"Ready or not, here I come!" is the excited cry I hear from deep within my covert position, deftly crouching in the inky darkness of the cupboard in our Study.
From this surreptitious position I can hear my 3 year old offering a running commentary as he performs rounds of the house: "Are you in the bathroom Mummy? Hmmm, no, she's not in here! Are you in the bedroom Mummy? Nope, cant see you in here!"
And then.... Nothing. It's suddenly all quiet on the Western Front.
Without warning, or notification from my son, apparently the game is all over red rover. All that remains to be seen is how long it will take him to want something, to realise Mummy is actually still missing.

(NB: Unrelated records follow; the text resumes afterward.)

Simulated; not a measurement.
{"formula": "CaAl4O7", "space_group": "C2/c", "property": "relaxed structure and ground state", "method": {"name": "vdW-DF-cx", "program": "VASP 6.6.1", "in_general": "The crystal is relaxed with density functional theory in VASP, a plane-wave PAW code, using vdW-DF-cx, a nonlocal van der Waals functional, with spin. DFT starts from a learned potential's guess (PET-MAD or PET-OMat) where that lies near the starting structure, and from the starting structure too where the guess goes far. A few collinear magnetic orders are tried wherever a moment survives, and the relaxation keeps the starting symmetry unless such an order lowers it. All this is at 0 K, for perfectly ordered crystals, without zero-point energy, spin–orbit coupling or a Hubbard U. VASP gives the energies, forces and stresses, and our own optimiser moves the atoms and the cell, with the stress corrected for the finite cutoff."}, "values": {"volume_Å3_per_atom": 12.52, "density_g_per_cm3": 2.87, "formation_energy_eV_per_atom": -3.144, "band_gap_eV": 4.17, "least_direct_gap_eV": 4.17, "magnetic_order": "none"}, "structure": {"cell": {"a": 12.872, "b": 8.914, "c": 5.457, "beta": 106.37}, "sites": [["Ca", "4e", 0, 0.1958, 0.25], ["Al", "8f", 0.1201, 0.4401, 0.7397], ["Al", "8f", 0.1626, 0.0862, 0.8064], ["O", "4e", 0, 0.4667, 0.25], ["O", "8f", 0.115, 0.0565, 0.0751], ["O", "8f", 0.118, 0.2538, 0.6445], ["O", "8f", 0.1928, 0.4419, 0.0777]], "relaxed_in": "vdW-DF-cx", "starting_structure": "a measured one from the Crystallography Open Database", "before_relaxation": {"space_group": "C2/c", "cell": {"a": 12.886, "b": 8.883, "c": 5.442, "beta": 106.9}, "sites": [["Ca", "4e", 0, 0.1894, 0.25], ["Al", "8f", 0.1212, 0.4414, 0.7419], ["Al", "8f", 0.163, 0.0854, 0.8076], ["O", "4e", 0, 0.4714, 0.25], ["O", "8f", 0.1155, 0.0514, 0.0653], ["O", "8f", 0.1183, 0.2535, 0.6483], ["O", "8f", 0.1952, 0.443, 0.0829]]}}, "measured": ["Measured at 295 K: a = 12.886 Å, b = 8.883 Å, c = 5.442 Å and β = 106.90° (Personal communication to COD, 2012; COD 3500014). The relaxed volume is 0.8% larger. In the measured cell, the relaxed fractional coordinates put every atom within 0.08 Å of its measured place."], "notes_on_the_results": {"notes": ["Relaxed CaAl₄O₇: space group C2/c, 24 atoms in the primitive cell, 12.52 Å³ per atom, 2.87 g/cm³", "Neighbours: Ca has 7 O (5 at 2.32 to 2.42 and 2 at 2.99 Å). Al1 and Al2 have 4 O at 1.74 to 1.82 Å [AlO₄ tetrahedron, angles 100 to 121°]. O1 and O3 have 2 Al at 1.74 to 1.77 Å (124 to 134° apart) and 1 Ca at 2.32 to 2.42 Å. O2 has 2 Al at 1.76 and 1.77 Å (125° apart) and 2 Ca at 2.33 and 2.99 Å. O4 has 3 Al (1 at 1.80, 1 at 1.81 and 1 at 1.82 Å). The shortest Al–Al distance is 2.93 Å and Ca–Al 3.23 Å.", "Formation energy: −3.144 eV per atom, from fcc Ca (space group Fm-3m), fcc Al (space group Fm-3m) and O₂ molecules.", "Magnetism: no moments survive from a start with parallel spins.", "Band gap (vdW-DF-cx): 4.17 eV, direct, at Γ."]}, "run_times": {"this_calculation": ["VASP, vdW-DF-cx single point, 2 runs (24 atoms): 77 s (24 k-points, spin-polarised, light settings) and 77 s (75 k-points) on 32 vCPUs.", "The learned potential PET-OMat, finite-difference Hessian to precondition DFT's relaxation (24 atoms): 17 s on 4 vCPUs (Intel Xeon).", "VASP, vdW-DF-cx relaxation (24 atoms, 24 k-points, 3 steps): 1.8 min on 32 vCPUs (Intel Xeon).", "VASP, vdW-DF-cx single point with band energies (24 atoms, 36 k-points, bands at 83 k-points): 2.2 min on 32 vCPUs (Intel Xeon).", "Together these used 3.5 vCPU-hours."]}}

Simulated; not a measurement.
{"formula": "SrZnSn3", "space_group": "I4mm", "property": "plasma frequency and Fermi velocity", "method": {"name": "r²SCAN", "program": "The DFT code and BoltzTraP2 26.3.1", "known_error": "In our tests on 28 metals, its plasma frequencies missed the measured ones by 13% in the median and were mostly too high, most of all in the magnets Fe and FeSn, at 1.7 and 2.6 times the measured."}, "notes": ["BoltzTraP2 interpolated the bands from 330 irreducible k-points. The sums over the Fermi surface are at 300 K, without spin–orbit coupling. The plasma frequency is Drude's, unscreened. All electrons are taken to have one mean free path λ, which isn't calculated. Correlations that make electrons heavier are left out.", "The remaining notes are on the crystal's structure and ground state.", "r²SCAN puts grey tin, the reference for Sn, about 0.1 eV per atom too far below white tin, the metal (against the real difference in Mehl et al., arXiv:2010.07168). So a metal's formation energy can be about 0.1 eV too high for each Sn atom, as our fit to measured intermetallics also finds, with a wide scatter. That changes its energy above the hull only where elemental Sn is a competing phase."], "values": {"plasma_frequency_eV": 6.12, "rms_fermi_velocity_1e5_m_per_s": 10.7, "resistivity_times_mean_free_path_1e-16_ohm_m2": 15.1, "lowest_plasma_frequency_eV": 2.36, "highest_plasma_frequency_eV": 7.3, "resistivity_times_mean_free_path_along_best_axis_1e-16_ohm_m2": 10.8, "resistivity_times_mean_free_path_along_worst_axis_1e-16_ohm_m2": 73.7}, "structure": {"cell": {"a": 5.137, "c": 10.516}, "sites": [["Sr", "2a", 0, 0, 0], ["Zn", "2a", 0, 0, 0.351], ["Sn", "2a", 0, 0, 0.6026], ["Sn", "4b", 0, 0.5, 0.2501]], "relaxed_in": "r²SCAN", "starting_structure": "a calculated one from the Alexandria database"}, "ground_state": {"method": "r²SCAN", "program": "dft", "energy_above_hull_meV_per_atom": 89, "magnetic_order": "none"}, "notes_on_the_results": {"notes": ["The plasma frequency is 7.30 eV in the ab plane and 2.36 along c, with a root mean square of 6.12. On their own k-mesh, these sums have 0.35 states per eV and atom at the Fermi level.", "The resistivity times λ is 10.8 × 10⁻¹⁶ Ω m² in the ab plane and 73.7 along c, with a harmonic mean of 15.1."]}, "run_times": {"this_property": ["r²SCAN single point with band energies, 2 runs (5 atoms, 400 k-points): 15 s (bands at 66 k-points) and 23 s (bands at 153 k-points) on 4 vCPUs (AMD EPYC).", "r²SCAN single point with band energies, 3 runs (5 atoms, 400 k-points): from 11 s (bands at 330 k-points) to 16 s (bands at 320 k-points) on 16 vCPUs (AMD EPYC), summing to 43 s.", "BoltzTraP2, band interpolation and Boltzmann transport, 3 runs (5 atoms, 4 bands): from 13 s (66 irreducible k-points) to 14 s (330 irreducible k-points) on 4 vCPUs (AMD EPYC), summing to 41 s.", "Together these used 17 vCPU-minutes."]}}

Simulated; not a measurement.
{"formula": "MgZnO2", "space_group": "R-3m", "property": "spin–orbit splittings at the band edges", "method": {"name": "r²SCAN with spin–orbit coupling", "program": "dft", "known_error": "In our tests on 11 semiconductors with no atom heavier than tellurium, r²SCAN's split-off energies were typically 5% under the measured ones (in Carrier and Wei, arXiv:cond-mat/0403409), while its gaps are usually too narrow, and its spin splittings have had only one test against measurement (Sakano et al., arXiv:1205.3005)."}, "notes": ["The bands, and so the gap, were made self-consistent with spin–orbit coupling, with no atom moved.", "The crystal has an inversion, which with time reversal keeps every level twofold, so no band's spins are split.", "Coordinates of k are in the reciprocal axes of the conventional cell.", "The remaining notes are on the crystal's structure and ground state.", "The gap of an oxide of Zn, Cd, In or tetravalent Sn in r²SCAN is often half the real one."], "structure": {"cell": {"a": 3.152, "c": 16.797}, "sites": [["Mg", "3a", 0, 0, 0], ["Zn", "3b", 0, 0, 0.5], ["O", "6c", 0, 0, 0.3962]], "relaxed_in": "r²SCAN", "starting_structure": "a calculated one from the Alexandria database"}, "values": {"r²SCAN_gap_without_the_coupling_eV": 2.47, "r²SCAN_gap_with_the_coupling_eV": 2.45, "valence_top_at": "zone-boundary point k = (0, 0, 1.5)", "conduction_bottom_at": "Γ", "valence_spin_splitting_meV": 0, "valence_spin_splitting_coefficient_α_eV_Å": 0, "conduction_spin_splitting_meV": 0, "conduction_spin_splitting_coefficient_α_eV_Å": 0}, "measured": ["Measured on Mg0.5Zn0.5O (alloy): band gap 4.5 eV (film, metastable solid solution)."], "ground_state": {"method": "r²SCAN", "program": "dft", "energy_above_hull_meV_per_atom": 266, "magnetic_order": "none"}, "notes_on_the_results": {"notes": ["Without the coupling, neither edge is a threefold level that lies clear of the other bands, so no split-off energy is given.", "The remaining notes are on the crystal's structure and ground state.", "Another structure of this formula, one from the Materials Project in space group R-3m too but 21% smaller in volume, lies 216 meV per atom below the crystal."]}, "run_times": {"this_property": ["r²SCAN+SOC single point with band energies (4 atoms, 196 k-points, with a search for the band edges over many further k-points): 9 s on 4 vCPUs (AMD EPYC)."]}}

In this house it's no secret my son has an attention span to rival the longevity of Kim Kardashian's marriage and this game proves to be no exception. On some occasions I have been left to languish in this clandestine corner of the cupboard for a solid 5 minutes or more. And while it is not always the most comfortable of areas in which to secure an unscheduled time out from your day, on some days it is better than the alternative - ie not a minutes peace even to pee alone is granted!
The other amusing trait I've noticed Master H display when Hide & Seek is the favoured activity of the day, is that almost without exception, he will hide in the EXACT SAME SPOT that I have just vacated. Without fail, I tell you! And then he has the audacity to be surprised and upset when I find him so soon. Sure, like any obliging parent, I go through the necessary motions of pretending to hunt for him in other hiding spots in the house, but ultimately, to his dismay, he is found. Plus there is the small fact he hasn't quite cottoned on to being quiet as a mouse when in captivity. His giggling squeals of delight heard from any corner of the house are quite the giveaway..!

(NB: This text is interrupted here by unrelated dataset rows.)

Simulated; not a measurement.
{"formula": "Y2Rh2In3", "space_group": "C2/m", "property": "Bader charges", "method": {"name": "r²SCAN, with Bader's analysis of the density", "program": "our DFT code", "known_error": "In our tests on over 100 crystals, our DFT code's and VASP's mean charges of an element differed by 0.01 e in the median, and by about 0.3 e at most, in perchlorates, where our DFT code's match a calculation with all the electrons."}, "notes": ["Sites are numbered by element in the order of the structure's list, and are given only where an element's atoms differ by 0.05 e or more.", "A Bader charge is not an oxidation state: in a salt it's usually smaller, and in an alloy it also counts how the atoms share the space.", "Our own script averages the atoms' charges, and gives any maximum of the density on a bond between two like atoms of a non-metal or metalloid to those atoms.", "Electrons between the atoms, as in an electride, count as an atom's unless the density has a maximum there."], "structure": {"cell": {"a": 10.06, "b": 4.388, "c": 7.36, "beta": 111.71}, "sites": [["Y", "4i", 0.3524, 0, 0.2108], ["Rh", "4i", 0.3581, 0, 0.8064], ["In", "2a", 0, 0, 0], ["In", "4i", 0.1327, 0, 0.449]], "relaxed_in": "r²SCAN", "starting_structure": "a calculated one from the Alexandria database"}, "values": {"mean_charges_e": {"Y": 1.65, "Rh": -1.45, "In": -0.13}, "charges_of_unlike_sites_e": {"In1": 0.02, "In2": -0.21}, "mean_basin_volumes_Å3": {"Y": 16.4, "Rh": 24.5, "In": 23.0}}, "ground_state": {"method": "r²SCAN", "program": "our DFT code", "energy_above_hull_meV_per_atom": 24, "magnetic_order": "none"}, "run_times": {"this_property": ["Our DFT code, r²SCAN single point with Bader charges (7 atoms, 576 k-points): 34 s on 4 vCPUs (AMD EPYC)."]}}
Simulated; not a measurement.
{"formula": "LiHgCl3", "space_group": "Cmc2_1", "property": "refractive index and optical absorption", "method": {"name": "r²SCAN+rVV10 by independent particles, moved to HSE06's gap, without excitons, local fields, phonons or spin–orbit coupling", "program": "dft", "known_error": "In our tests on 54 crystals with direct gaps over 1.2 eV, it missed the refractive index measured below the gap by 3% on average, while Abbe numbers were about a quarter too high, and absorption near the edge was often only half the measured."}, "notes": ["Local fields would lower the index and the absorption most for light polarised perpendicular to its layers. In our tests on four layered semiconductors, that index less the one within the layers was 0.2 to 0.6 too high, so a large birefringence may be half the real one, and a small one many times too small or of the wrong sign. If p, d or f levels of Hg form a band edge, spin–orbit coupling mixes them, which can brighten a weak or forbidden transition, though not one that parity forbids, and can shrink the spread between polarisations.", "The onsets share the error of HSE06's gap. In our tests on 150 semiconductors to which it gave 1 to 4 eV, HSE06 missed the measured gap by 0.3 eV on average, and was up to about 1 eV too narrow in ionic ones.", "The remaining notes are on the crystal's structure and ground state.", "The gap of a halide in r²SCAN+rVV10 is typically 25 to 35% too narrow, by our tests."], "values": {"refractive_index_at_long_wavelengths": 1.89, "electronic_permittivity": 3.55, "refractive_index_at_589_nm": 1.94, "refractive_index_at_589_nm_by_polarisation": {"along a": 1.93, "along b": 1.94, "along c": 1.95}, "birefringence_at_long_wavelengths": 0.028, "birefringence_at_589_nm": 0.028, "abbe_number": 22, "onset_of_direct_absorption_at_1_per_μm_eV": 3.53, "onset_above_band_gap_eV": 0.3, "onset_of_direct_absorption_at_10_per_μm_eV": 4.35, "direct_absorption_at_589_nm_per_μm": 0, "efficiency_of_an_ideal_solar_cell_0.5_μm_thick_by_direct_absorption_percent": 1.2}, "structure": {"cell": {"a": 4.352, "b": 17.495, "c": 6.192}, "sites": [["Li", "4a", 0, 0.1182, 0], ["Hg", "4a", 0, 0.3496, 0.039], ["Cl", "4a", 0, 0.0857, 0.3653], ["Cl", "4a", 0, 0.2384, 0.7954], ["Cl", "4a", 0, 0.4231, 0.3769]], "relaxed_in": "r²SCAN+rVV10", "starting_structure": "a calculated one from the Alexandria database"}, "ground_state": {"method": "r²SCAN+rVV10", "program": "dft", "energy_above_hull_meV_per_atom": 46, "magnetic_order": "none"}, "notes_on_the_results": {"notes": ["Every transition is moved up by 0.82 eV, which makes the least direct gap 3.23 eV, as in HSE06. That is also its band gap.", "The transition across r²SCAN+rVV10's least direct gap, at Γ, is weak: its Kane energy 2|p|²/m is 0.08 eV, as a mean over polarisations (0.00 along a, 0.00 along b and 0.25 along c). The first transition at that point whose mean Kane energy is 1 eV or more lies 0.83 eV higher.", "Some polarisation reaches 1 per μm at 3.47 eV, and at 4.03 eV all of them do, a spread of 0.56 eV. By axis, it is first reached at 3.66 eV along a, 3.47 eV along b and 4.03 eV along c.", "Up to 10 eV, the mean ε₂, smoothed by 0.1 eV, has peaks of 2.8 at 5.9 eV, 2.6 at 6.6 eV, 3.5 at 8.3 eV and 3.5 at 8.9 eV."]}, "run_times": {"this_property": ["HSE06 single point with band energies (10 atoms, 48 k-points, bands at 2 k-points): 24 s on 16 vCPUs (Intel Xeon).", "r²SCAN+rVV10 single point with independent-particle optics (10 atoms, 80 k-points, 40-point k-mesh for the optics, 88 bands, k·p interpolation between the k-points): 64 s on 4 vCPUs (Intel Xeon).", "r²SCAN+rVV10 single point with independent-particle optics (10 atoms, 80 k-points, 1 k-point for the optics, 18 empty bands): 35 s on 4 vCPUs (Intel Xeon).", "Together these used 13 vCPU-minutes."]}}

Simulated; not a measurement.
{"formula": "CaLa2YFe", "space_group": "P4/mmm", "property": "Bader charges", "method": {"name": "r²SCAN, with Bader's analysis of the density", "program": "our DFT code", "known_error": "In our tests on over 100 crystals, our DFT code's and VASP's mean charges of an element differed by 0.01 e in the median, and by about 0.3 e at most, in perchlorates, where our DFT code's match a calculation with all the electrons."}, "notes": ["A Bader charge is not an oxidation state: in a salt it's usually smaller, and in an alloy it also counts how the atoms share the space.", "Our own script averages the atoms' charges, and gives any maximum of the density on a bond between two like atoms of a non-metal or metalloid to those atoms.", "Electrons between the atoms, as in an electride, count as an atom's unless the density has a maximum there.", "The remaining notes are on the crystal's structure and ground state.", "r²SCAN puts the magnetic metals Cr, Fe and Co too low in energy beside many of their compounds, so one that has been made can seem unstable, most of all where that element is among its competing phases.", "r²SCAN can give a metal moments that are too large, or that the real one lacks, and can choose the wrong order."], "values": {"mean_charges_e": {"Ca": 0.95, "La": 0.44, "Y": 0.4, "Fe": -2.12}, "mean_basin_volumes_Å3": {"Ca": 23.1, "La": 36.1, "Y": 36.9, "Fe": 34.2}, "electrons_outside_the_atoms_per_formula_unit": 0.12}, "structure": {"cell": {"a": 5.443, "c": 5.681}, "sites": [["Ca", "1a", 0, 0, 0], ["La", "2e", 0, 0.5, 0.5], ["Y", "1c", 0.5, 0.5, 0], ["Fe", "1d", 0.5, 0.5, 0.5]], "relaxed_in": "r²SCAN", "starting_structure": "a calculated one from the Alexandria database"}, "ground_state": {"method": "r²SCAN", "program": "our DFT code", "energy_above_hull_meV_per_atom": 169, "magnetic_order": "antiferromagnetic"}, "notes_on_the_results": {"notes": ["The density has maxima away from the nuclei, whose 0.12 electrons per formula unit belong to no atom."]}, "run_times": {"this_property": ["Our DFT code, r²SCAN single point with Bader charges (10 atoms, 300 k-points, spin-polarised): 42 s on 16 vCPUs (Intel Xeon)."]}}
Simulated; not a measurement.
{"formula": "SrPd2P2", "space_group": "I4/mmm", "property": "vacancy", "of": {"defect": "Pd vacancy", "charge": 0}, "method": {"name": "r²SCAN supercell, relaxed in a fixed cell", "program": "dft", "known_error": "In 25 pure metals the vacancy's energy was 0.3 eV from the measured one on average and up to 1.1 eV off; no alloy or metallic compound was checked, and of magnetic compounds only two oxides, whose O vacancies were 0.3 and 0.9 eV too high."}, "notes": ["It is in a supercell of 50 atoms that repeats every 9.5 Å.", "In the compound the chemical potential of Pd is at most its element's, and wherever it is lower, the vacancy costs less by as much."], "caution": "The crystal's structure or ground state is in some doubt; see the notes after the results.", "values": {"formation_energy_with_its_atom_put_in_its_element_eV": 0.8, "the_same_with_no_atom_moved_eV": 0.91, "element_as": "fcc Pd (space group Fm-3m, ferromagnetic in r²SCAN, unlike the real metal; the moments lower that metal by about 10 meV per Pd atom)", "change_of_net_moment_muB": 0.0}, "structure": {"cell": {"a": 4.25, "c": 9.768}, "sites": [["Sr", "2a", 0, 0, 0], ["Pd", "4d", 0, 0.5, 0.25], ["P", "4e", 0, 0, 0.3862]], "relaxed_in": "r²SCAN", "starting_structure": "a measured one from the Crystallography Open Database"}, "ground_state": {"method": "r²SCAN", "program": "dft", "energy_above_hull_meV_per_atom": 6, "magnetic_order": "none"}, "notes_on_the_results": {"notes": ["Relaxing moves the nearest atoms: 4 P by 0.03 Å outwards; 4 Pd by 0.02 Å outwards.", "A learned potential (PET-OMat) gave DFT its first guess, and found no other low minimum by pushing the atoms around this vacancy.", "The remaining notes are on the crystal's structure and ground state.", "Learned potentials relaxed some other structures of this formula and put them higher, and DFT didn't calculate them, so one may still be lower."]}, "run_times": {"this_property": ["The learned potential PET-OMat, relaxations of a supercell with a vacancy (49 atoms, 1 defect position): 33 s on 16 vCPUs (AMD EPYC).", "r²SCAN relaxation in a fixed cell, 2 runs (18 k-points, 4 steps): 36 s (49 atoms) and 38 s (50 atoms) on 16 vCPUs (AMD EPYC).", "r²SCAN single point, 4 runs (49 atoms): from 16 s (18 k-points) to 3.6 min (180 k-points) on 16 vCPUs (AMD EPYC), summing to 5.6 min.", "r²SCAN single point, 2 runs (5 atoms): 11 s (180 k-points) and 48 s (1,800 k-points) on 4 vCPUs (AMD EPYC).", "Together these used 2.0 vCPU-hours.", "Its runs, timed or not, include those on the perfect crystal, but not any shared ones behind its element's energy."]}}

Other times when I again find myself at the mercy of this game - and when my son is not quite so distracted by a TV show or toy he has stumbled across mid search - and I am actually found, he concurs that a change in rules commence.

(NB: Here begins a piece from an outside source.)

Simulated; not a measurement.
{"formula": "C8H17NSSi", "space_group": "P-1", "property": "Bader charges", "method": {"name": "r²SCAN+rVV10, with Bader's analysis of the density", "program": "our DFT code", "known_error": "In our tests on over 100 crystals, our DFT code's and VASP's mean charges of an element differed by 0.01 e in the median, and by about 0.3 e at most, in perchlorates, where our DFT code's match a calculation with all the electrons."}, "notes": ["Sites are numbered by element in the order of the structure's list, and are given only where an element's atoms differ by 0.05 e or more.", "A Bader charge is not an oxidation state: in a salt it's usually smaller, and in an alloy it also counts how the atoms share the space.", "Our own script averages the atoms' charges, and gives any maximum of the density on a bond between two like atoms of a non-metal or metalloid to those atoms.", "The remaining notes are on the crystal's structure and ground state.", "In a crystal of molecules, the gap in r²SCAN+rVV10 was typically 35 to 45% narrower than by G₀W₀ in our tests."], "structure": {"cell": {"a": 6.269, "b": 6.878, "c": 13.799, "alpha": 92.13, "beta": 99.26, "gamma": 112.98}, "sites": [["N", "2i", 0.1029, 0.3353, 0.1254], ["H", "2i", 0.0815, 0.7797, 0.5199], ["H", "2i", 0.1228, 0.159, 0.5633], ["H", "2i", 0.0823, 0.8892, 0.7864], ["H", "2i", 0.1564, 0.4249, 0.5589], ["H", "2i", 0.1736, 0.4115, 0.3553], ["H", "2i", 0.218, 0.2703, 0.772], ["H", "2i", 0.2064, 0.4424, 0.9199], ["H", "2i", 0.2319, 0.0989, 0.12], ["H", "2i", 0.1722, 0.963, 0.9155], ["H", "2i", 0.2516, 0.772, 0.8592], ["H", "2i", 0.3464, 0.3039, 0.0433], ["H", "2i", 0.3062, 0.158, 0.345], ["H", "2i", 0.4187, 0.5887, 0.3098], ["H", "2i", 0.4129, 0.6067, 0.4372], ["H", "2i", 0.4466, 0.3553, 0.1722], ["H", "2i", 0.489, 0.0519, 0.2981], ["H", "2i", 0.4983, 0.9139, 0.5728], ["Si", "2i", 0.1546, 0.7634, 0.3474], ["C", "2i", 0.0262, 0.2615, 0.5544], ["C", "2i", 0.063, 0.3065, 0.7716], ["C", "2i", 0.0608, 0.4031, 0.8571], ["C", "2i", 0.1337, 0.5376, 0.1244], ["C", "2i", 0.1139, 0.8309, 0.8577], ["C", "2i", 0.2924, 0.2688, 0.1143], ["C", "2i", 0.3042, 0.5753, 0.3633], ["C", "2i", 0.3834, 0.0411, 0.3551], ["S", "2i", 0.3792, 0.7295, 0.1014]], "relaxed_in": "r²SCAN+rVV10", "starting_structure": "a measured one from the Crystallography Open Database"}, "values": {"mean_charges_e": {"N": -1.27, "H": 0.04, "Si": 2.93, "C": -0.28, "S": -0.03}, "charges_of_unlike_sites_e": {"H1": 0.01, "H2": 0.02, "H3": 0.03, "H4": 0.02, "H5": 0.01, "H6": 0.05, "H7": 0.08, "H8": 0.07, "H9": 0.06, "H10": 0.07, "H11": 0.07, "H12": 0.02, "H13": 0.03, "H14": 0.02, "H15": 0.05, "H16": 0.03, "H17": 0.01, "C1": -0.77, "C2": -0.7, "C3": -0.11, "C4": 0.25, "C5": 0.34, "C6": 0.3, "C7": -0.79, "C8": -0.78}, "mean_basin_volumes_Å3": {"N": 10.9, "H": 7.0, "Si": 4.5, "C": 12.0, "S": 30.8}}, "ground_state": {"method": "r²SCAN+rVV10", "program": "our DFT code", "energy_above_hull_meV_per_atom": 181, "magnetic_order": "none"}, "notes_on_the_results": {"notes": ["The basins leave out 3% of the cell, where the density is under 0.001 electrons per bohr³.", "The remaining notes are on the crystal's structure and ground state.", "Its volume ends 6% smaller than in the measured structure from which it began. The calculation leaves out thermal and zero-point expansion."]}, "run_times": {"this_property": ["Our DFT code, r²SCAN+rVV10 single point with Bader charges (56 atoms, 80 k-points): 36 s on 16 vCPUs (Intel Xeon)."]}}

'Mummy, next time you hide under the bed covers ok?" he commands, clearly with no plans as future Captain Cook type explorer in mind.
And when I protest and say that is not in the spirit of the game, he will have a little grumble about the time it takes to find me. Apparently a quick game is a good game in his books. Something I should likely be thankful for, as well as the unexpected extra moments of solitude and peace that are offered during those moments of hiding, especially the times when I am not so quickly "seeked"!